SemanticMask
SemanticMask copied to clipboard
The repo contains our code of ``Semantic Mask for Transformer based End-to-End Speech Recognition"
ASR_SemanticMask
The repo contains our code of ``Semantic Mask for Transformer based End-to-End Speech Recognition"
Preparation
We already build a runnable docker, you can run the following command to download and run the docker
docker run -it --volume-driver=nfs --shm-size=64G j4ckl1u/espnet-py36-img:latest /bin/bash
Regarding data preparation, I suggest you read ESPnet instructions. It should be note that espnet doesn't do speed perturbation, but I strongly recommend to do it according to the better performance on dev-other and test-other datasets.
Word Alignment
To enable semantic mask training, you have to align audio and word.
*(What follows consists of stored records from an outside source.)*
Computed values

| formula | space group | system | experiment | method | result |
|---|---|---|---|---|---|
| wurtzite InP | P63mc | - | InP (F-43m): volume 25.27 Å³/atom (diffraction) | GGA-PBEsol | atomic volume 25.3 Å3/atom |
| iodine | I4/mmm | - | I (Cmce): band gap 1.3 eV | HSE06+D3(BJ) | calculated band gap 0.00 eV |
| Ti₂NbVO₈ | P2/m | - | - | r2SCAN meta-GGA | magnetization M 0.17 μ_B/atom |
| Ag2Cr3TaS8 | R-3m | spins parallel | - | MVS | magnetization M 0.64 μ_B/atom |
| CuAlF₅ | Immm | - | - | rSCAN | calculated band gap 0.84 eV |
| MgHg₂Te₃ | Cc | - | - | r2SCAN meta-GGA | effective mass of electrons 0.06 m_e |
| indium tantalate | Cmc2₁ | - | - | r2SCAN meta-GGA | effective mass of electrons 0.49 m_e |
| In2PbMnCl6 | R-3 | - | - | r2SCAN meta-GGA | atomic volume 29.1 Å3/atom |
| MoMnGaC | P3̄m1 | - | - | r2SCAN meta-GGA | enthalpy of formation -0.18 eV/atom |
| CdH₁₂TeO₉ | R3 | 1.5 GPa | - | HSE06 hybrid DFT | a-axis length 9.178 Å; lattice constant c 8.816 Å; theoretical density 3.068 g/cm3; nearest-neighbor distance averaged over all atoms 1.163 Å; minimum first-shell coordination distance d_min of Cd 2.279 Å; distance from Cd to its farthest first-shell neighbor 2.318 Å |
| V3Se4 | P-1 | -1.5% uniaxial strain along [001] | unstrained V3Se4 (C2/m): volume 18.24 Å³/atom (diffraction) | GGA-PBEsol | atomic volume 16.9 Å3/atom |
| Pb₂ZrO₆ | P3̄m1 | - | - | MACE-MPA-0 (machine-learned potential) | min. optical phonon freq. at Γ (imag. as negative) 75.53 cm-1 |
| Au₃AgSn₄ | R3 | - | - | SevenNet-l3i5 (machine-learned potential) | atomic volume 23.0 Å3/atom |
| Rb₂TiCl₅ | P4/mmm | - | - | GGA-PBEsol | magnetization M 0.12 μ_B/atom |
| HgZnSi₂O₆ | P3m1 | - | - | r2SCAN meta-GGA | atomic volume 10.5 Å3/atom |
| alpha-cristobalite GeO2 | P41212 | - | GeO2 (P42/mnm): volume 9.22 Å³/atom (diffraction) | MACE-MPA-0 (machine-learned potential) | atomic volume 16.1 Å3/atom |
First-principles data

When chalcopyrite AgGaTe2 (temperature: 600, bands: hse06, carriers: electrons, doping: 19) is calculated with strained cells' levels (r2SCAN, without spin-orbit coupling), the deformation potential constant E_1 for electrons is 6.5 eV.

Calculated properties

Bi4 Cd1 Ga4 Te1 (#160) by r2SCAN → formation energy per atom -0.11 eV per atom
Mg3Au2Zn (Cmmm) by PET-OMat-S (machine-learned potential) → lowest q = 0 optical phonon frequency ν_opt (minus sign if imaginary) 10.94 1/cm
Calculated properties

Within PBE0, the (110) surface of xenotime YPO4 (I41/amd) (4.9 Å film) is found to have an ionization potential of 8.88 eV.
The neutral V_S defect (site 2 of 5) in a sheet of Ti3S5Se (27-atom cell, from the pure elements) was studied in PET-OMat-S (machine-learned potential), where its formation enthalpy equals 1.76 eV.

r²SCAN gives Co7Ir [Fm-3m, #225] a volume of 11.5 Å³ per atom.
r²SCAN gives SrIrAl5 [P4/mmm, #123] a volume of 19.3 Å³ per atom.
r²SCAN gives HfCo4Ru [F-43m, #216] a volume of 12.8 Å³ per atom.
r²SCAN gives Sr2Ru2Ge2C [C2/m] a volume of 20.4 Å³ per atom.
r²SCAN gives Ba2CuAu3Ga4 [P-4m2, #115] a volume of 22.3 Å³ per atom.
r²SCAN gives V6MnGa [Pm-3] a volume of 13.2 Å³ per atom.
r²SCAN predicts that AuRhO2 [P63/mmc, #194] has a volume of 12.7 Å³ per atom.
r²SCAN gives NiTiVS4 [Imma, #74] a volume of 17.1 Å³ per atom.
r2SCAN+rVV10 predicts that Na3La2ScSe6 [C2/m, #12] has a volume of 26.3 Å³ per atom.
r²SCAN predicts that Sr4Ga3Al [Pmm2] has a volume of 31.8 Å³ per atom.
r2SCAN+rVV10 predicts that Rb4U3PuTe8 [R-3m, #166] has a volume of 38.8 Å³ per atom.
r²SCAN predicts that Cs4NaCd3F12 [Im-3m, #229] has a volume of 17.8 Å³ per atom.
r2SCAN+U+rVV10 gives Na2AgNiBr6 [P1, #1] a volume of 26.0 Å³ per atom.
r2SCAN+U predicts that Li2CoCrO4 [P2/m] has a volume of 8.4 Å³ per atom.
r2SCAN+rVV10 gives Tl3Bi2ScTe6 [C2/m, #12] a volume of 33.6 Å³ per atom.
r²SCAN predicts that Sr4Pd [Pm-3m] has a volume of 45.5 Å³ per atom.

In our work, we use the alignment results released by this repo, which is obtained using Montreal Forced Aligner. We put the extracted information on data directory. start.txt and end.txt record the alignment position in frame for each word in each utterance.
Training and decoding
For training, I upload my training configs into configs folder, including base setting and large setting respectively. Our archtecture is similar to ESPnet, but replacing position embedding with CNN in both encoder and decoder. The specific code change can be found at here
In terms of decoding, pleaes first download the ESPnet pre-trained RNN language model, and then run our decoding script to get the model output.
Pre-train Models
We release a base model (12 encoder layers and 6 decoder layers) and a large model (24 encoder layers and 12 decoder layers). It achevies following results with shallow language model fusion setting.
| dev-clean | dev-other | test-clean | test-other | |
|---|---|---|---|---|
| Base | 2.07 | 5.06 | 2.31 | 5.21 |
| Large | 2.02 | 4.91 | 2.19 | 5.19 |